Black-Scott says BHWM is trying to replicate the playbook used by Hightower, a Chicago-based, advisor-owned company with a growing national footprint of advisors that serves high-net-worth and institutional clients.

Hightower is a well-capitalized company backed by several outside institutional investor groups. That includes Red Eagle Ventures, a private-equity firm led by David Pottruck, the former CEO and president of Charles Schwab and a current Hightower board member.

To date, BHWM has been funded solely by Black-Scott. The company is currently in a "friends and family" round of capital raising, and will begin sourcing additional investment capital in six to 12 months.

"I see smaller independent advisor firms attempt to re-create that [Hightower-like] model all the time, whether they have grand ambitions to be a national firm or are simply trying to develop a regional or super-regional strategy," says David Selig, CEO of Advice Dynamics Partners, an M&A consulting firm in Mill Valley, Calif.

"It's a common refrain: Build a better mousetrap and the disenfranchised will come," he continues. "But you need to have a very compelling pitch that helps you differentiate yourself, maybe not from a Hightower, but from an RIA down the street trying to do the same thing."
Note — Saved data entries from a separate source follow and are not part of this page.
DFT results

HSE06+SOC gives free carriers (electrons) in Bi3AsS6 (space group No. 36) a thermopower at 600 K for a doping level of 1e+18 cm⁻³ of -682 μV/K, a thermopower at 600 K for a doping level of 1e+19 cm⁻³ of -484 μV/K, a thermopower at 600 K for a doping level of 1e+20 cm⁻³ of -285 μV/K and a thermopower at 600 K for a doping level of 1e+21 cm⁻³ of -88 μV/K.

HSE06+SOC gives free carriers (electrons) in BaSb2Xe5F22 (space group No. 69) a thermopower at 600 K for a doping level of 1e+18 cm⁻³ of -615 μV/K, a thermopower at 600 K for a doping level of 1e+19 cm⁻³ of -417 μV/K, a thermopower at 600 K for a doping level of 1e+20 cm⁻³ of -224 μV/K and a thermopower at 600 K for a doping level of 1e+21 cm⁻³ of -49 μV/K.

HSE06+SOC predicts that hole transport in Ca2MgO3 (space group No. 71) has a thermopower at 600 K for a doping level of 1e+18 cm⁻³ of 722 μV/K, a thermopower at 600 K for a doping level of 1e+19 cm⁻³ of 524 μV/K, a thermopower at 600 K for a doping level of 1e+20 cm⁻³ of 331 μV/K and a thermopower at 600 K for a doping level of 1e+21 cm⁻³ of 165 μV/K.

HSE06+SOC predicts that free carriers (electrons) in chalcopyrite AgAlS2 (space group No. 122) has a thermopower at 600 K for a doping level of 1e+18 cm⁻³ of -401 μV/K, a thermopower at 600 K for a doping level of 1e+19 cm⁻³ of -211 μV/K and a thermopower at 600 K for a doping level of 1e+20 cm⁻³ of -70 μV/K.

r2SCAN+SOC gives free carriers (electrons) in ordered Mg0.5Zn0.5O (space group No. 166) a thermopower at 600 K for a doping level of 1e+18 cm⁻³ of -429 μV/K, a thermopower at 600 K for a doping level of 1e+19 cm⁻³ of -237 μV/K and a thermopower at 600 K for a doping level of 1e+20 cm⁻³ of -83 μV/K.

HSE06+SOC gives free carriers (electrons) in Mg2ZnN2 (space group No. 12) a thermopower at 600 K for a doping level of 1e+18 cm⁻³ of -400 μV/K, a thermopower at 600 K for a doping level of 1e+19 cm⁻³ of -210 μV/K and a thermopower at 600 K for a doping level of 1e+20 cm⁻³ of -71 μV/K.

HSE06+SOC predicts that hole transport in low-temperature monoclinic BaBiO3 (space group No. 14) has a thermopower at 600 K for a doping level of 1e+18 cm⁻³ of 558 μV/K, a thermopower at 600 K for a doping level of 1e+19 cm⁻³ of 492 μV/K, a thermopower at 600 K for a doping level of 1e+20 cm⁻³ of 295 μV/K and a thermopower at 600 K for a doping level of 1e+21 cm⁻³ of 103 μV/K.

r2SCAN+SOC gives holes in BaY2F8 (space group C2/m) (remark: The holes are so heavy that they may hop rather than move in bands, which the calculation assumes) a thermopower at 600 K for a doping level of 1e+18 cm⁻³ of 811 μV/K, a thermopower at 600 K for a doping level of 1e+19 cm⁻³ of 613 μV/K, a thermopower at 600 K for a doping level of 1e+20 cm⁻³ of 414 μV/K and a thermopower at 600 K for a doping level of 1e+21 cm⁻³ of 215 μV/K.

HSE06+SOC gives free carriers (electrons) in novgorodovaite (Ca2(C2O4)Cl2·2H2O) a thermopower at 600 K for a doping level of 1e+18 cm⁻³ of -746 μV/K, a thermopower at 600 K for a doping level of 1e+19 cm⁻³ of -547 μV/K, a thermopower at 600 K for a doping level of 1e+20 cm⁻³ of -349 μV/K and a thermopower at 600 K for a doping level of 1e+21 cm⁻³ of -151 μV/K.

HSE06+SOC predicts that free carriers (electrons) in MgTiNi2Sb2 (space group No. 122) has a thermopower at 600 K for a doping level of 1e+18 cm⁻³ of -392 μV/K, a thermopower at 600 K for a doping level of 1e+19 cm⁻³ of -465 μV/K, a thermopower at 600 K for a doping level of 1e+20 cm⁻³ of -276 μV/K and a thermopower at 600 K for a doping level of 1e+21 cm⁻³ of -113 μV/K.

HSE06+SOC gives hole transport in Ca2GaGeN (space group No. 11) a thermopower at 600 K for a doping level of 1e+18 cm⁻³ of 313 μV/K, a thermopower at 600 K for a doping level of 1e+19 cm⁻³ of 292 μV/K and a thermopower at 600 K for a doping level of 1e+20 cm⁻³ of 131 μV/K.

r2SCAN+SOC predicts that free carriers (electrons) in MgSn2O5 (space group No. 63) has a thermopower at 600 K for a doping level of 1e+18 cm⁻³ of -429 μV/K, a thermopower at 600 K for a doping level of 1e+19 cm⁻³ of -236 μV/K and a thermopower at 600 K for a doping level of 1e+20 cm⁻³ of -83 μV/K.

HSE06+SOC gives hole transport in Ca4SiN4 (space group No. 14) a thermopower at 600 K for a doping level of 1e+18 cm⁻³ of 747 μV/K, a thermopower at 600 K for a doping level of 1e+19 cm⁻³ of 549 μV/K, a thermopower at 600 K for a doping level of 1e+20 cm⁻³ of 351 μV/K and a thermopower at 600 K for a doping level of 1e+21 cm⁻³ of 156 μV/K.

HSE06+SOC gives hole transport in MgBeSe2 (space group No. 8) a thermopower at 600 K for a doping level of 1e+18 cm⁻³ of 612 μV/K, a thermopower at 600 K for a doping level of 1e+19 cm⁻³ of 416 μV/K, a thermopower at 600 K for a doping level of 1e+20 cm⁻³ of 233 μV/K and a thermopower at 600 K for a doping level of 1e+21 cm⁻³ of 100 μV/K.

HSE06+SOC gives holes in Sr3P4O13 (space group P-1) (remark: The holes are so heavy that they may hop rather than move in bands, which the calculation assumes) a thermopower at 600 K for a doping level of 1e+18 cm⁻³ of 745 μV/K, a thermopower at 600 K for a doping level of 1e+19 cm⁻³ of 546 μV/K, a thermopower at 600 K for a doping level of 1e+20 cm⁻³ of 347 μV/K and a thermopower at 600 K for a doping level of 1e+21 cm⁻³ of 142 μV/K.

HSE06+SOC gives hole transport in CdIn4P4S (space group No. 160) a thermopower at 600 K for a doping level of 1e+18 cm⁻³ of 561 μV/K, a thermopower at 600 K for a doping level of 1e+19 cm⁻³ of 365 μV/K, a thermopower at 600 K for a doping level of 1e+20 cm⁻³ of 184 μV/K and a thermopower at 600 K for a doping level of 1e+21 cm⁻³ of 64 μV/K.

For BHWM, whose office is in the heart of Beverly Hills on Wilshire Boulevard near its intersection with Rodeo Drive, its goal is to hire two or three additional advisors by year-end. It aims to have from $80 million to $100 million in revenue in five years. "Based on the plan we've put together, we believe we can do that with a steady growth trajectory," Black-Scott says.

She adds BHWM is working on expansion opportunities in different cities around the country, but wants to grow carefully to make sure they get it right. "We don't want to get ahead of ourselves," she says.

For now, BHWM is relying on Black-Scott's industry contacts--as well as word-of-mouth referrals--to expand its advisor base. She says they'll eventually hire recruiters to attract new talent.